Google’s augmented reality eyewear (or “eyeware”) will provide hands-free access to maps, weather information, message notifications and more, all displayed as a virtual layer on top of the user’s regular vision.
Science fiction has been predicting virtual or augmented reality for 50 years - just think of the Terminator films. But perhaps the predicted future has arrived in the shape of a ubiquitous fashion item.
Certainly in the next few years, our visual relationship with the world around us will come with additional layers of information.
Imagine the cityscape becoming the backdrop for 3D, location-specific advertising.
You could be walking down a city street, wearing your augmented reality (AR) glasses, and see someone wearing a pair of shoes you like. Using image recognition the glasses would pick up the brand and style of the shoe then send you to the online store.
To purchase you would only need focus your eyes on the “add to cart” button. And if you hesitated, the shoe retailer might send a virtual salesperson into the space in front of you to try to close the deal.
Advertising content could still be delivered through traditional television-style advertising but, with AR, your eyewear could create 3D models of products you could (virtually) rotate in your hand (in the case of, say, a new watch) or even walk around (in the case of a new car).
This will be the commercial reality of augmented technology and will allow companies such as Google or Facebook to expand the reach and depth of their advertising campaigns.

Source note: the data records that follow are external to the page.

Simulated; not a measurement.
{"formula": "HfMn3Rh4", "space_group": "Im-3m", "property": "plasma frequency and Fermi velocity", "method": {"name": "r²SCAN", "program": "The DFT code and BoltzTraP2 26.3.1", "known_error": "In our tests on 28 metals, its plasma frequencies missed the measured ones by 13% in the median and were mostly too high, most of all in the magnets Fe and FeSn, at 1.7 and 2.6 times the measured."}, "notes": ["BoltzTraP2 interpolated the bands from 413 irreducible k-points. The sums over the Fermi surface are at 300 K, without spin–orbit coupling. The plasma frequency is Drude's, unscreened. All electrons are taken to have one mean free path λ, which isn't calculated. Correlations that make electrons heavier are left out.", "These are the figures of the magnetic order that is given, and can change much with that order.", "The remaining notes are on the crystal's structure and ground state.", "r²SCAN can give a metal moments that are too large, or that the real one lacks, and can choose the wrong order.", "r²SCAN's large moments on Mn made several metals' volumes over 5% too large in our tests."], "caution": "The crystal's structure or ground state is in some doubt; see the notes after the results.", "values": {"plasma_frequency_eV": 4.24, "rms_fermi_velocity_1e5_m_per_s": 4.55, "resistivity_times_mean_free_path_1e-16_ohm_m2": 14.3, "spin_polarisation_of_current_percent": 7}, "structure": {"cell": {"a": 6.187}, "sites": [["Hf", "2a", 0, 0, 0], ["Mn", "6b", 0, 0.5, 0.5], ["Rh", "8c", 0.25, 0.25, 0.25]], "relaxed_in": "r²SCAN", "starting_structure": "a calculated one from the Alexandria database"}, "ground_state": {"method": "r²SCAN", "program": "dft", "energy_above_hull_meV_per_atom": 9, "magnetic_order": "ferromagnetic"}, "notes_on_the_results": {"notes": ["The mean plasma frequency is 3.11 eV for the majority spin and 2.88 eV for the minority spin, which add in squares. In these sums the two spins have 0.39 and 0.10 states per eV and atom, with root-mean-square velocities of 3.75 and 6.76 × 10⁵ m/s. With one relaxation time, the current's spin polarisation is 7%, in favour of the majority spin.", "The remaining notes are on the crystal's structure and ground state.", "The crystal lies 9 meV per atom above another structure of this formula, one from our own calculations in space group Cmmm."]}, "run_times": {"this_property": ["r²SCAN single point with band energies, 2 runs (8 atoms, 9×9×9 k-mesh, spin-polarised): 22 s (bands at 35 k-points) and 25 s (bands at 72 k-points) on 4 vCPUs (AMD EPYC).", "r²SCAN single point with band energies, 5 runs (8 atoms, 9×9×9 k-mesh, spin-polarised): from 12 s (bands at 165 k-points) to 33 s (bands at 320 k-points) on 16 vCPUs (AMD EPYC), summing to 1.8 min.", "BoltzTraP2, band interpolation and Boltzmann transport, 4 runs (8 atoms): from 11 s (15 bands, 165 irreducible k-points) to 18 s (17 bands, 413 irreducible k-points) on 4 vCPUs (AMD EPYC), summing to 56 s.", "Together these used 36 vCPU-minutes."]}}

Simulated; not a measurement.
{"formula": "LiTlSrO3", "space_group": "P2_1/m", "property": "Bader charges", "method": {"name": "r²SCAN, with Bader's analysis of the density", "program": "our DFT code", "known_error": "In our tests on over 100 crystals, our DFT code's and VASP's mean charges of an element differed by 0.01 e in the median, and by about 0.3 e at most, in perchlorates, where our DFT code's match a calculation with all the electrons."}, "notes": ["Sites are numbered by element in the order of the structure's list, and are given only where an element's atoms differ by 0.05 e or more.", "A Bader charge is not an oxidation state: in a salt it's usually smaller, and in an alloy it also counts how the atoms share the space.", "Our own script averages the atoms' charges, and gives any maximum of the density on a bond between two like atoms of a non-metal or metalloid to those atoms.", "The values leave out spin–orbit coupling.", "The remaining notes are on the crystal's structure and ground state.", "The gap in r²SCAN is typically 20 to 30% too narrow, by our tests."], "values": {"mean_charges_e": {"Li": 0.87, "Tl": 1.47, "Sr": 1.6, "O": -1.31}, "charges_of_unlike_sites_e": {"O1": -1.34, "O2": -1.19, "O3": -1.41}, "mean_basin_volumes_Å3": {"Li": 2.6, "Tl": 16.5, "Sr": 17.0, "O": 15.6}}, "structure": {"cell": {"a": 7.041, "b": 3.422, "c": 7.119, "beta": 103.68}, "sites": [["Li", "2e", 0.0888, 0.25, 0.0923], ["Tl", "2e", 0.6673, 0.25, 0.6725], ["Sr", "2e", 0.1854, 0.25, 0.727], ["O", "2e", 0.1096, 0.25, 0.3605], ["O", "2e", 0.5655, 0.25, 0.3445], ["O", "2e", 0.8162, 0.25, 0.9829]], "relaxed_in": "r²SCAN", "starting_structure": "a calculated one from the Alexandria database"}, "ground_state": {"method": "r²SCAN", "program": "our DFT code", "energy_above_hull_meV_per_atom": 27, "magnetic_order": "none"}, "run_times": {"this_property": ["Our DFT code, r²SCAN single point with Bader charges (12 atoms, 252 k-points): 33 s on 4 vCPUs (Intel Xeon)."]}}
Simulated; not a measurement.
{"formula": "SrLaSi2", "space_group": "Cmcm", "property": "magnetic ground state among collinear orders", "method": {"name": "r²SCAN", "program": "dft", "known_error": "On metals with no moment on V to Ni or in an f shell in our tests, it told rightly whether a magnet has a net moment or is an antiferromagnet in 4 of 7, gave moments to 7 of 18 that have no magnetic order, and made weak magnets' moments several times too large. Its competing phases and elements may have used any of our builds. Put on one zero, their energies agreed within 0.13 meV per atom in nine of ten, but about one magnetic run in fifty ended in another state."}, "notes": ["The moments are spins alone, and a site's is that within a sphere whose radius is about 0.4 of its atom's shortest bond.", "r²SCAN can give a metal moments that are too large, or that the real one lacks, and can choose the wrong order."], "caution": "Some of these results are doubtful; see the notes after them.", "values": {"magnetic_order": "antiferromagnetic", "kind_of_order_is_decided_in_this_method": true, "net_moment_μB_per_formula_unit": 0.0, "site_moments_μB": {"La": [0.07, -0.07]}, "list_of_orders": [{"order": "the ground state's order", "energy_meV_per_magnetic_atom": -29}, {"order": "parallel spins", "energy_meV_per_magnetic_atom": 0}, {"order": "no moments", "energy_meV_per_magnetic_atom": 19.4}]}, "structure": {"cell": {"a": 4.622, "b": 14.135, "c": 6.697}, "sites": [["Sr", "4c", 0, 0.2238, 0.25], ["La", "4c", 0, 0.9503, 0.25], ["Si", "8f", 0, 0.4184, 0.5674]], "relaxed_in": "r²SCAN", "starting_structure": "a guess, made by putting other elements into another crystal's structure, and relaxing or resizing it with learned potentials"}, "ground_state": {"method": "r²SCAN", "program": "dft", "energy_above_hull_meV_per_atom": 0}, "notes_on_the_results": {"notes": ["By their coarse meshes of k-points, the list's energies can be several meV off.", "Spins are parallel out to 3.63 Å, and opposed in all of the La–La pairs at 4.62 Å and in all at 5.88 Å. The spins form alternating (110) layers, 4.4 Å apart.", "This is the lowest state found from seven collinear starts. The list's distances and energies, per La, are from rougher runs with fewer k-points, on the structure relaxed from parallel spins. With the two compared states relaxed and with the full k-points, this state lies 28 meV per La below parallel spins. Most of the moment lies outside the spheres of the atoms that count as magnetic, so these energies aren't couplings between those atoms' spins. The list leaves out further states, from −23 up."]}}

Building augmented reality
Here at the University of Western Australia, our architecture students have been developing other novel uses for this technology.
The study of past and present buildings is obviously a vital part of an architect’s education. Students currently study images of buildings and plans from history books or the internet.

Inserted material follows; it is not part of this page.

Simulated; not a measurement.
{"formula": "CoO", "space_group": "Fm-3m", "property": "the electronic and static permittivities, Born charges and optical vibrations at Γ", "method": {"name": "the dielectric response, starting from the crystal as relaxed in HSEsol", "program": "our DFT code", "run_in": "HSEsol", "as_run": ["Our DFT code calculated the response to a field and the vibrations at Γ by perturbation theory in HSEsol, for the relaxed crystal, in its magnetic order and averaged over that order's domains. The force constants come from a coarser k-mesh than usual, on which soft polar vibrations come out too soft."], "by_quantity": ["birefringence: HSEsol, of the electrons alone, at long wavelengths; in size", "refractive index: HSEsol, of the electrons alone, at long wavelengths"], "in_general": "Perturbation theory gives the electronic permittivity and, except in most magnets, the Born charges. Where it can't take the ground state's functional, another stands in. Harmonic vibrations give the ions' part. Against measurements, r²SCAN's electronic permittivity was typically 5% off (HSE06's 2%), at worst 31% high or 66% low, and the top frequency 3%. Across 120 crystals, r²SCAN's static permittivity was typically 4% off below 20, and 21% above. Our DFT code gives the electrons' response and force constants. A repeat uses VASP. Our own scripts take slopes where runs give only forces or Berry phases, impose symmetry and sum rules, find the modes, and apply Gonze and Lee's formulas."}, "notes": ["Our DFT code calculated the response to a field and the vibrations at Γ by perturbation theory in HSEsol, for the relaxed crystal, in its magnetic order and averaged over that order's domains. The force constants come from a coarser k-mesh than usual, on which soft polar vibrations come out too soft."], "values": {"electronic_permittivity": 5.09, "static_permittivity": 12.9, "refractive_index": 2.256, "birefringence": 0, "lowest_optical_vibration_at_Γ_in_cm⁻¹": 367, "highest_vibration_at_Γ_without_the_longitudinal_shift_in_cm⁻¹": 367, "highest_vibration_at_Γ_with_the_longitudinal_shift_in_cm⁻¹": 584}, "structure": {"cell": {"a": 4.202}, "sites": [["Co", "4a", 0, 0, 0], ["O", "4b", 0.5, 0.5, 0.5]], "relaxed_in": "HSEsol", "starting_structure": "a measured one from the Crystallography Open Database"}, "notes_on_the_results": {"notes": ["Electronic permittivity ε∞, with the ions held: 5.09. Well below the gap and above the vibrations, the mean gives a refractive index of 2.256.", "Born charges in e, as means over directions: Co +2.23, O −2.23.", "Static permittivity, with the ions free and the cell held: 12.9. The ions' part comes from the vibration at 367 cm⁻¹, whose kinetic energy is 79% O and 21% Co.", "Optical vibrations at Γ, without the longitudinal shift, in cm⁻¹: 367* (×3). Those marked * are infrared-active. With the field that a long polar wave brings, the highest frequency in any direction is 584 cm⁻¹."]}, "run_times": {"this_calculation": ["Our DFT code, HSEsol DFPT Γ-point phonons with their ground state (4 atoms, 500 k-points, spin-polarised): 18 min on 16 vCPUs (Intel Xeon).", "Our DFT code, HSEsol single point (4 atoms, 256 k-points, spin-polarised): 63 s on 16 vCPUs (Intel Xeon).", "Our DFT code, HSEsol DFPT permittivity and Born charges with their ground state (4 atoms, 256 k-points, 256-point k-mesh for the field's response in a reduced basis, 1,176-point k-mesh for the sum of the electric susceptibility, 48-point k-mesh for the exact exchange in that response, spin-polarised): 3.5 min on 16 vCPUs (Intel Xeon).", "Together these used 6.1 vCPU-hours."]}}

This building was “placed” (in a virtual sense) on the UWA lawn using GPS positioning in Google Earth’s 3D Buildings feature.

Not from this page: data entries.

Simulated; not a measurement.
{"formula": "La6SnGe", "space_group": "P4/mmm", "property": "Bader charges", "method": {"name": "r²SCAN, with Bader's analysis of the density", "program": "our DFT code", "known_error": "In our tests on over 100 crystals, our DFT code's and VASP's mean charges of an element differed by 0.01 e in the median, and by about 0.3 e at most, in perchlorates, where our DFT code's match a calculation with all the electrons."}, "notes": ["Sites are numbered by element in the order of the structure's list, and are given only where an element's atoms differ by 0.05 e or more.", "A Bader charge is not an oxidation state: in a salt it's usually smaller, and in an alloy it also counts how the atoms share the space.", "Our own script averages the atoms' charges, and gives any maximum of the density on a bond between two like atoms of a non-metal or metalloid to those atoms.", "Electrons between the atoms, as in an electride, count as an atom's unless the density has a maximum there.", "The values leave out spin–orbit coupling."], "caution": "The crystal's structure or ground state is in some doubt; see the notes after the results.", "structure": {"cell": {"a": 4.964, "c": 9.946}, "sites": [["La", "1a", 0, 0, 0], ["La", "1b", 0, 0, 0.5], ["La", "4i", 0, 0.5, 0.2592], ["Sn", "1c", 0.5, 0.5, 0], ["Ge", "1d", 0.5, 0.5, 0.5]], "relaxed_in": "r²SCAN", "starting_structure": "a calculated one from the Alexandria database"}, "values": {"mean_charges_e": {"La": 0.61, "Sn": -1.84, "Ge": -1.84}, "charges_of_unlike_sites_e": {"La1": 0.69, "La2": 0.54, "La3": 0.61}, "mean_basin_volumes_Å3": {"La": 28.1, "Sn": 41.1, "Ge": 35.5}}, "ground_state": {"method": "r²SCAN", "program": "our DFT code", "energy_above_hull_meV_per_atom": 82, "magnetic_order": "ferromagnetic", "kind_of_order_is_decided_in_this_method": false}, "notes_on_the_results": {"notes": ["The remaining notes are on the crystal's structure and ground state.", "The magnetic order is undecided, since the lowest states are too close to rank with confidence. DFT often gives a metal weak moments that the real one lacks, so this one's may not be real."]}, "run_times": {"this_property": ["Our DFT code, r²SCAN single point with Bader charges (8 atoms, 384 k-points, spin-polarised): 2.3 min on 4 vCPUs (AMD EPYC)."]}}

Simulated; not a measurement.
{"formula": "CoSb3", "space_group": "Im-3", "property": "sound speeds, the Debye temperature, and rough estimates of the thermal conductivity", "method": {"name": "Christoffel's equation for sound, starting from the crystal as relaxed in r²SCAN+D3", "program": "dft", "run_in": "r²SCAN+D3", "by_quantity": ["Debye temperature, longitudinal speed of sound, transverse speed of sound: r²SCAN+D3, from the elastic constants"], "in_general": "The elastic constants, from strained cells in the ground state's own method, give the speeds and the Debye temperature. Cahill's model gives the conductivity of a glass, and Slack's formula a rough one for the crystal, with no scattering calculated and the anharmonicity guessed from Poisson's ratio. In our test on 51 measured crystals, with r²SCAN's elastic constants, Slack's was typically off by a factor of 2.6, either way. The ground state's own program gives the stresses. Our own scripts fit the elastic constants to them, and apply the published formulas."}, "values": {"longitudinal_sound_speed_of_a_polycrystal_in_km/s": 4.93, "shear_sound_speed_of_a_polycrystal_in_km/s": 2.97, "Debye_mean_of_the_sound_speeds_in_km/s": 3.27, "highest_sound_speed_in_any_direction_in_km/s": 5.22, "lowest_sound_speed_in_any_direction_in_km/s": 2.76, "acoustic_impedance_of_a_polycrystal_in_MRayl": 38.1, "Debye_temperature_from_the_elastic_constants_in_K": 344, "least_lattice_thermal_conductivity_at_300_K_by_Cahill's_model_in_W/(m_K)": 0.7, "lattice_thermal_conductivity_at_300_K_by_Slack's_formula_in_W/(m_K)": 11.6}, "structure": {"cell": {"a": 9.003}, "sites": [["Co", "8c", 0.25, 0.25, 0.25], ["Sb", "24g", 0, 0.1586, 0.3339]], "relaxed_in": "r²SCAN+D3", "starting_structure": "a measured one from the Crystallography Open Database"}, "notes_on_the_results": {"notes": ["Sound, from the elastic constants by the DFT code's r²SCAN+D3: in a polycrystal 4.93 km/s lengthwise and 2.97 in shear, from a bulk modulus of 96.6 GPa, a shear modulus of 68.2 GPa and a density of 7.72 g/cm³. Its acoustic impedance is 38.1 MRayl.", "The three waves' speeds in km/s are 5.22, 2.76 and 2.76 along a. Over all directions they range from 2.76 to 5.22.", "Debye temperature: 344 K, from a mean speed of 3.27 km/s, which is over the single crystal's directions and weights the slowest waves most.", "Cahill's model gives 0.70 W/(m K) at 300 K for the conductivity that its lattice would have as a glass, which is roughly the least that it could have.", "Slack's formula gives 12 W/(m K) at 300 K, for 16 atoms in the primitive cell and a Grüneisen parameter of 1.34, which is only guessed from Poisson's ratio, 0.21. No scattering of phonons was calculated."]}, "run_times": {"this_calculation": ["r²SCAN+D3 relaxation in a fixed cell for the elastic constants, 2 runs (16 atoms, 9×9×9 k-mesh, 4 steps): 4.2 to 5.3 min each on 16 vCPUs (Intel Xeon)."]}}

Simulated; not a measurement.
{"formula": "MoO3", "space_group": "P-1", "property": "spin–orbit splittings at the band edges", "method": {"name": "r²SCAN with spin–orbit coupling", "program": "dft", "known_error": "In our tests on 11 semiconductors with no atom heavier than tellurium, r²SCAN's split-off energies were typically 5% under the measured ones (in Carrier and Wei, arXiv:cond-mat/0403409), while its gaps are usually too narrow, and its spin splittings have had only one test against measurement (Sakano et al., arXiv:1205.3005)."}, "notes": ["The bands, and so the gap, were made self-consistent with spin–orbit coupling, with no atom moved.", "The crystal has an inversion, which with time reversal keeps every level twofold, so no band's spins are split.", "Coordinates of k are in the reciprocal axes of the conventional cell.", "The remaining notes are on the crystal's structure and ground state.", "The gap in r²SCAN is typically 20 to 30% too narrow, by our tests."], "values": {"r²SCAN_gap_without_the_coupling_eV": 2.03, "r²SCAN_gap_with_the_coupling_eV": 2.03, "valence_top_at": "Γ", "conduction_bottom_at": "near k = (0.02, 0.02, 0.17)", "valence_spin_splitting_meV": 0, "valence_spin_splitting_coefficient_α_eV_Å": 0, "conduction_spin_splitting_meV": 0, "conduction_spin_splitting_coefficient_α_eV_Å": 0}, "measured": ["Measured on MoO3 (α): band gap 3.0 eV (approximate, reported values vary from 2.7 to 3.2 eV).", "Measured on MoO3 (Pnma): optical gap 3.05 eV (direct edge, optical spectra).", "Measured on MoO3 (Pnma): optical gap 3.05 eV (approximate)."], "structure": {"cell": {"a": 7.243, "b": 7.555, "c": 7.821, "alpha": 88.72, "beta": 88.91, "gamma": 88.82}, "sites": [["Mo", "2i", 0.2589, 0.0384, 0.288], ["Mo", "2i", 0.2493, 0.5331, 0.7085], ["Mo", "2i", 0.2508, 0.5419, 0.2129], ["Mo", "2i", 0.241, 0.0296, 0.7925], ["O", "2i", 0.0009, 0.9649, 0.7881], ["O", "2i", 0.0023, 0.4635, 0.2842], ["O", "2i", 0.2072, 0.0506, 0.5031], ["O", "2i", 0.2109, 0.5518, 0.9967], ["O", "2i", 0.2141, 0.2599, 0.7871], ["O", "2i", 0.2102, 0.7604, 0.2763], ["O", "2i", 0.2872, 0.2598, 0.224], ["O", "2i", 0.2891, 0.7605, 0.7133], ["O", "2i", 0.2889, 0.4838, 0.4968], ["O", "2i", 0.2917, 0.9825, 0.0032], ["O", "2i", 0.4975, 0.4634, 0.7884], ["O", "2i", 0.4993, 0.9641, 0.2924]], "relaxed_in": "r²SCAN", "starting_structure": "a guess, made by putting other elements into another crystal's structure, and relaxing or resizing it with learned potentials"}, "ground_state": {"method": "r²SCAN", "program": "dft", "energy_above_hull_meV_per_atom": 0, "magnetic_order": "none"}, "notes_on_the_results": {"notes": ["Without the coupling, neither edge is a threefold level that lies clear of the other bands, so no split-off energy is given."]}, "run_times": {"this_property": ["r²SCAN+SOC single point with band energies (32 atoms, 24 k-points, with a search for the band edges over many further k-points): 34 s on 16 vCPUs (AMD EPYC)."]}}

After downloading an app to their iPhone or iPad, students could walk through and around the building and get a real feel for the space, rather than just seeing a drawing or computer model.
This works by projecting the real environment using the devices camera and the relative GPS co-ordinates. The latest devices can also track the motion of the device. This creates a simulated space in the real space, all experienced through the screen. The development of AR glasses would make this experience even more immersive.
(Sadly, Google Earth soon got wind of our new cathedral and “switched it off”, given it’s not a true building.)
The opportunity for using AR to teach architects is profound. Indeed, we are already planning an exhibition of architecture in a series of parks around Australia.
If you had the compatible eyeware you would merely turn up in your own time and the ghostly buildings would inhabit the park just as any other building inhabits a city.
No physical gallery space would be required for this exhibition.
The rise of augmented reality and eyeware will also change the way tourists experience the history of our cities and other locations of historical and cultural significance.
Virtual stories could be played out within historical ruins, with AR layered on top of the existing structure.
Imagine arriving at the ancient Greek theatre at Taormina, Sicily (see above) to see the ruins in their present-day state.
You could then put on your AR eyeware and watch an ancient Greek play be enacted in front of you, with the smoking volcano of Mount Etna in the background.
And the language barrier wouldn’t be a problem. Your eyeware could display subtitles in your language of choice at the bottom of your field of vision.
This cultural theorists' dream would play out on the inside surface of your eyeware, adding virtual content to your vision of the real-world historical structure.
Keeping your eye on the ball
There’s also a considerable overlap between 3D gaming technology and the capabilities of augmented reality.
If you could use your eyeware to play a game, the game space would no longer be confined to your living room or wherever your mobile gaming device might be.
Instead the game space becomes an overlay of your immediate environment and real-world objects become part of the game world. Indeed, with the Playstation Vita handheld console, such gaming is already possible (see video below).
While Google’s Project Glass is still undergoing testing, it’s clear that AR devices will be with us sooner or later. The advent of eyeware will change the way we communicate, just as smartphones such as the iPhone have.
Where smartphones have merged the internet and daily life in an accessible and often-addictive way, AR eyeware will take it once step further.
This technology will deliver the ability to inhabit a realistic 3D, internet-driven virtual reality while still experiencing reality a the same time.
This vision is both exciting and daunting.